Minkah Fitzpatrick, a 5-star freshman signee from Jersey City, N.J., shot through the right side of Georgia’s line as the Bulldogs lined up for their fifth punt of the game at their own 16-yard line. Untouched, Fitzpatrick blocked Collin Barber’s punt almost off the top of his foot. Then he scooped up the ball off one bounce inside the 5 and ran it in for a momentum-stealing Alabama touchdown.
It was the Crimson Tide’s second touchdown of the half and gave them a 17-3 lead with 4:48 remaining in the first half. But more than that it seemed like a crack in the Georgia dam, which to that point had been back a mounting wall of water.
Another special-teams breakdown on the next play contributed to Alabama capitalizing further. Georgia’s Reggie Davis returned the ensuing kickoff from the end zone out to the 17-yard line. But a holding penalty on UGA freshman D’Andre Walker backed up the Bulldogs to their own 9. When Georgia had to punt again just three plays later, Barber’s rugby-style punt went just 36 yards and the Tide took over at the Georgia 45.
One play later, Jake Coker hit Calvin Ridley with a touchdown pass over the middle.
And in the span of 55 seconds, Georgia went from down one score to trailing by 21 points.
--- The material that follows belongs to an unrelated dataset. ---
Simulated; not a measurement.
{"formula": "Cu2MgSiSe4", "space_group": "Pmn2_1", "property": "point defect", "of": {"defect": "Cu vacancy"}, "method": {"name": "DD-RSH-CAM supercell at one k-point, with the atoms relaxed from where r²SCAN left them after a search in PBEsol, and corrected for its size, with r²SCAN's changes of energy in a larger supercell of 160 atoms", "program": "VASP 6.6.1, with our DFT code for the band gap and the permittivities, and pydefect 0.10.1 for the correction", "known_error": "This sort of defect wasn't checked systematically, but donors' levels deeper than 0.1 eV were 0.4 eV from measured ones on average, and anion vacancies' 0.2 eV; those tests had no larger supercell and no relaxation in the hybrid."}, "notes": ["Charges from +1 to −1 were calculated, in a supercell of 64 atoms whose images lie 12.3 Å apart. There, at one mean-value k-point, away from Γ, VASP relaxed six defect structures with PBEsol, and then, with r²SCAN, the best at each charge that the defect held. A relaxation stops, often at its first step in the second functional, once it is predicted to gain under 4 meV more in the first or 8 meV in the second, and that gain is counted. One that runs out of steps may have up to 50 meV left. The size correction (after Kumagai and Oba) uses a static permittivity of 8.8 to 9.3 by axis.", "A shallow level's depth isn't the hybrid's own, since the model takes its mass and permittivity from the study in r²SCAN.", "The remaining notes are on the crystal's structure and ground state.", "r²SCAN puts Cu's and Ag's filled d levels too high, so such a compound's gap is typically 0.6 to 1.1 eV too narrow, and can close."], "caution": "Some of these results are doubtful; see the notes after them.", "structure": {"cell": {"a": 7.955, "b": 6.782, "c": 6.514}, "sites": [["Cu", "4b", 0.2474, 0.177, 0], ["Mg", "2a", 0, 0.3461, 0.4889], ["Si", "2a", 0, 0.6764, 0.9913], ["Se", "2a", 0, 0.3533, 0.8868], ["Se", "2a", 0, 0.6967, 0.344], ["Se", "4b", 0.2315, 0.8409, 0.8678]], "relaxed_in": "r²SCAN", "starting_structure": "a measured one from the Crystallography Open Database"}, "values": {"host_band_gap_eV": 2.91, "stable_charges": [0, -1], "transition_levels": [{"charges": "0/-1", "above_valence_band_eV": 0.11, "below_conduction_band_eV": 2.8, "kind": "shallow acceptor"}]}, "ground_state": {"method": "r²SCAN", "program": "our DFT code", "energy_above_hull_meV_per_atom": 14, "magnetic_order": "none"}, "notes_on_the_results": {"notes": ["VASP then relaxed the perfect cell and two of the defect's structures in DD-RSH-CAM, on the same lattice. The perfect cell's atoms moved by up to 0.05 Å, which gained 0.42 eV, and the defect's structures were given the same moves beforehand. The valence-band top is the perfect cell's highest level, moved by r²SCAN's step from its k-point to the true top. The gap of 2.91 eV is DD-RSH-CAM's by our DFT code on r²SCAN's structure, plus the 0.15 eV by which relaxing widened it at the cell's k-point. DD-RSH-CAM's share of exact exchange falls from 100% at short range to 14% at long range, which is the inverse of the crystal's electronic permittivity, and is half way between at 0.4 Å. In our tests DD-RSH-CAM gives Cu₂O its measured gap, but makes those of CuCl, CuBr and CuI 0.5 to 0.8 eV too wide.", "With r²SCAN, VASP also relaxed the states that are stable or nearly so in a larger supercell, of 160 atoms whose images lie 15.9 Å apart, and corrected them likewise. That changed their energies by 0.00 eV at −1. DD-RSH-CAM wasn't run in that cell, and its energies at those charges are given the same changes.", "As the Fermi level rises through the gap, the defect's charge goes from 0 to −1. (0/−1) is shallow: no deeper state of its hole was found, and a hydrogen-like model with a calculated band mass of 0.65 free-electron masses binds it by roughly 0.11 eV. No positive state was found to be stable in the gap.", "Counting from the valence-band top, the study from r²SCAN's energies, in HSE06's gap of 2.1 eV, has (0/−1) shallow, about 0.11 eV from the valence-band top by a hydrogen-like model.", "At a charge of −1, its 4 nearest Se (at first 2.43 to 2.47 Å away) move about 0.15 Å inwards.", "In DD-RSH-CAM some of the charge is in a band at a charge of 0, so that state is left out.", "The defect's own relaxation in DD-RSH-CAM gained 0.02 eV at −1.", "These further numbers aren't settled. A state at a charge of 0 isn't counted, since some of the charge is in a band. If it is counted, then by DD-RSH-CAM's own states, at 0 and −1, (0/−1) lies 0.32 eV above the valence-band top. The energy of so spread a hole depends on the cell. At its one k-point, the perfect crystal's highest filled level lies 0.12 eV below the valence-band top, and the hole gains up to 0.23 eV by exchange with itself."]}, "run_times": {"this_property": ["Our DFT code, r²SCAN DFPT permittivity and Born charges with their ground state (16 atoms, 72 k-points, further k-points of its own for the field's response): 7 s on one H100 GPU.", "Our DFT code, RPA@r²SCAN dielectric matrix at one q-point with its ground state (16 atoms, 2 k-points, 1,466 empty bands, 150 eV screening cutoff): 36 s on 16 vCPUs (AMD EPYC).", "Our DFT code, DD-RSH-CAM single point (16 atoms, 54 k-points): 2.6 min on 16 vCPUs (AMD EPYC).", "Our DFT code, DD-RSH-CAM's screened stand-in single point with band energies (16 atoms, 54 k-points, bands at 5 k-points): 4.6 min on 16 vCPUs (AMD EPYC).", "Our DFT code, r²SCAN single point (16 atoms, 36 k-points): 23 s on 4 vCPUs (AMD EPYC).", "Our DFT code, HSE06 single point with band energies (16 atoms, 54 k-points, bands at 5 k-points): 5.0 min on 16 vCPUs (AMD EPYC).", "Our DFT code, r²SCAN single point with band energies (16 atoms, 54 k-points, bands at 4 k-points): 20 s on 4 vCPUs (AMD EPYC).", "Our DFT code, r²SCAN DFPT Γ-point phonons, permittivity and Born charges with their ground state (16 atoms, 72 k-points, further k-points of its own for the field's response): 10 min on 4 vCPUs (Intel Xeon 6975P-C).", "pydefect, finite-size charge corrections, 7 runs: 2 to 3 s each on 4 vCPUs, summing to 19 s.", "Its runs, timed or not, include those on the perfect crystal, and the semilocal search for the defect's structures."]}}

The special teams breakdowns continued in the second half. An unnecessary roughness call on D’Andre Walker at the end of a short UGA punt following its second possession of the second half set up the Crimson Tide at the Georgia 38. They’d score four plays later to make it 31-3 early in the third quarter.
As for the blocked punt, the last time a UGA opponent blocked a punt and took it in for a touchdown was in 2013 by Tennessee’s Devaun Swafford.
The breakdown on this particular play initially looked like Roquan Smith and Dominick Sanders simply didn’t big up the middle defender with three stacked over them. However, it’s Josh Dawson, one of the back-line three, that really failed on the play. He inexplicably backed up toward the middle of the field and Fitzpatrick ran right past him untouched.